Yes, I've had to deal with this kind of problems in the past... machine endianness is a good point to take into account. We wanted to test serialization/deserialization of data in this example. But I guess we didn't take that into account. We could probably send the machine's endianness as part of the metadata.
The use of bytes was purposefully intended, since what we usually transmit is chunks of bytes from one machine to another. Using arrays would have been the best solution indeed for this case-scenario, but we wanted to show an example of serialization/deserialization.
@akaszynski do you think we should look into changing the nature of the data from bytes to an array? If so, I'll take care of the implementation.
Your feedback is much appreciated @phxnsharp! The machine endianness was a very good point.

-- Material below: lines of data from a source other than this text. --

Relaxed structures from a DFT study of interstitial H near the interface of amorphous HfO2 on monolayer MoS2

They can include metastable forms and reference structures, such as a clean host or a free molecule. Learned potentials proposed many of the starting structures, and made any amorphous part.

A periodic cell (H9Hf46Mo16O96S32, charge -1), relaxed in r2SCAN+rVV10:
199
Lattice="12.6898 0 0 0 10.9897 0 0 0 19.6023" pbc="T T T"
S 1.324 1.505 1.52
S 4.476 1.513 1.524
S 7.642 1.509 1.489
S 10.851 1.513 1.514
S 6.062 4.243 1.517
S 9.26 4.229 1.516
S 12.438 4.232 1.513
S 1.334 6.993 1.505
S 4.469 7.01 1.541
S 7.649 6.989 1.491
S 10.841 6.977 1.472
S 2.916 9.756 1.511
S 6.063 9.76 1.532
S 9.254 9.766 1.486
S 12.447 9.753 1.476
S 2.9 4.246 1.555
Mo 9.237 0.595 3.038
Mo 9.246 6.08 3.041
Mo 12.428 6.078 3.047
Mo 7.659 8.826 3.043
Mo 10.854 8.821 3.013
Mo 2.898 0.59 3.082
Mo 6.071 0.595 3.076
Mo 12.425 0.577 3.065
Mo 1.315 3.324 3.101
Mo 4.492 3.333 3.094
Mo 7.66 3.334 3.059
Mo 10.846 3.335 3.083
Mo 2.905 6.083 3.094
Mo 6.074 6.084 3.065
Mo 1.326 8.826 3.054
Mo 4.49 8.837 3.086
S 1.298 1.478 4.63
S 4.488 1.498 4.649
S 7.663 1.506 4.623
S 10.802 1.478 4.612
S 6.09 4.26 4.628
S 9.245 4.261 4.621
S 12.419 4.271 4.635
S 1.312 7 4.628
S 4.503 7.003 4.64
S 7.67 7.005 4.606
S 10.827 7 4.579
S 2.895 9.743 4.638
S 6.092 9.745 4.634
S 9.263 9.725 4.554
S 12.423 9.718 4.59
S 2.914 4.249 4.664
O 12.325 2.422 6.747
H 9.202 10.265 6.667
H 11.275 7.321 7.025
O 2.465 1.899 7.156
H 9.142 3.414 7.19
H 6.315 5.393 7.442
O 12.154 7.404 7.416
O 11.957 10.651 7.37
O 9.262 10.895 7.394
Hf 10.918 1.315 7.613
O 1.558 4.669 7.625
O 6.719 6.271 7.559
O 3.616 6.565 7.551
O 5.335 3.825 7.74
O 4.317 9.7 7.839
O 9.093 2.808 7.949
O 1.92 9.647 7.98
Hf 0.949 2.736 8.21
Hf 3.587 4.665 8.198
Hf 3.068 0.426 8.307
O 5.147 1.034 8.262
O 11.12 4.798 8.424
O 7.554 8.979 8.439
Hf 12.665 9.214 8.432
Hf 0.142 5.745 8.618
Hf 6.557 2.534 8.668
Hf 3.289 8.108 8.674
H 11.9 2.246 8.919
Hf 5.963 10.177 8.865
O 1.334 7.409 9.114
O 7.48 0.662 9.248
O 1.203 1.028 9.276
Hf 7.218 7.059 9.251
O 9.13 6.354 9.383
O 10.688 8.797 9.391
Hf 9.118 10.076 9.373
O 10.454 0.648 9.526
O 3.019 3.142 9.495
O 7.475 4.31 9.55
O 5.291 7.993 9.601
Hf 9.602 4.333 9.66
O 0.729 4.184 10.059
O 3.619 5.562 10.055
O 3.212 0.045 10.324
O 12.157 6.501 10.44
O 0.453 9.625 10.376
O 5.911 2.501 10.531
O 11.094 3.206 10.758
O 3.075 8.184 10.849
O 8.421 8.493 10.816
O 5.822 10.507 10.813
Hf 10.19 7.338 10.914
O 8.55 2.607 11.037
O 6.551 6.187 11.064
Hf 1.186 0.444 11.18
Hf 0.898 7.835 11.207
Hf 10.315 1.513 11.344
Hf 2.69 3.988 11.268
O 8.833 10.88 11.325
Hf 7.089 1.038 11.442
O 10.211 5.35 11.421
Hf 4.624 6.78 11.357
Hf 6.812 4.136 11.537
Hf 12.148 4.698 11.707
Hf 4.043 10.056 11.847
O 1.464 5.571 11.962
O 1.765 2.248 12.072
O 11.621 8.212 12.127
O 12.059 0.71 12.222
O 4.827 4.443 12.168
O 5.303 8.494 12.46
O 2.086 10.214 12.513
Hf 8.234 9.278 12.738
O 6.795 2.436 13.04
O 8.163 4.656 13.034
O 9.245 7.383 12.991
O 4.534 0.504 13.066
O 1.464 7.888 13.089
O 3.737 6.566 13.24
O 7.152 10.882 13.22
O 9.789 1.645 13.331
O 12.317 3.568 13.401
O 9.94 9.803 13.517
O 2.733 4.031 13.593
O 12.168 6.126 13.668
Hf 1.77 6.066 14.016
Hf 11.031 7.932 14.048
Hf 1.325 2.574 14.129
Hf 11.176 0.324 14.151
O 6.012 5.951 14.207
Hf 8.522 2.996 14.273
Hf 5.058 7.773 14.346
Hf 5.867 0.866 14.447
Hf 4.59 4.483 14.369
Hf 8.052 6.267 14.393
O 7.202 8.313 14.421
Hf 1.599 9.444 14.406
O 12.242 9.558 14.573
O 1.71 0.525 14.676
O 3.556 9.081 14.849
O 4.761 2.52 15.077
O 9.997 6.17 15.141
Hf 11.558 4.764 15.2
O 0.928 4.55 15.337
O 12.445 1.737 15.353
O 1.372 7.513 15.422
O 7.514 1.779 15.534
O 10.179 3.255 15.464
O 7.829 4.514 15.515
O 3.385 5.719 15.514
O 5.708 10.267 15.67
O 10.184 0.513 15.83
O 9.904 8.709 15.898
O 2.268 2.59 16.096
O 5.246 7.772 16.381
O 11.987 6.522 16.452
O 7.848 6.911 16.484
O 5.295 4.478 16.604
Hf 7.097 8.878 16.596
Hf 1.288 0.71 16.721
O 1.642 9.665 16.668
Hf 3.901 9.498 16.856
Hf 11.227 2.069 17.041
Hf 4.242 2.479 17.061
Hf 10.165 7.104 17.114
O 11.831 4.063 17.177
O 8.074 10.519 17.19
O 3.354 0.523 17.276
Hf 1.231 3.976 17.295
Hf 7.194 5.051 17.323
Hf 0.825 7.713 17.277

The gRPC protocol is defined as sending over the bytes of arrays directly, but does not take into account endianness. This means the protocol will fail spectacularly (type 3 error, bad data with no error) if the client and server machines have different native endianness.
api-eigen-example/src/ansys/eigen/cpp/grpc/client/src/GRPCClient.cpp
Line 499 in 108085f
api-eigen-example/src/ansys/eigen/python/grpc/client.py
Line 280 in 108085f
Unless there is another reason, I recommend using gRPC arrays instead of bytes. gRPC can handle this for us.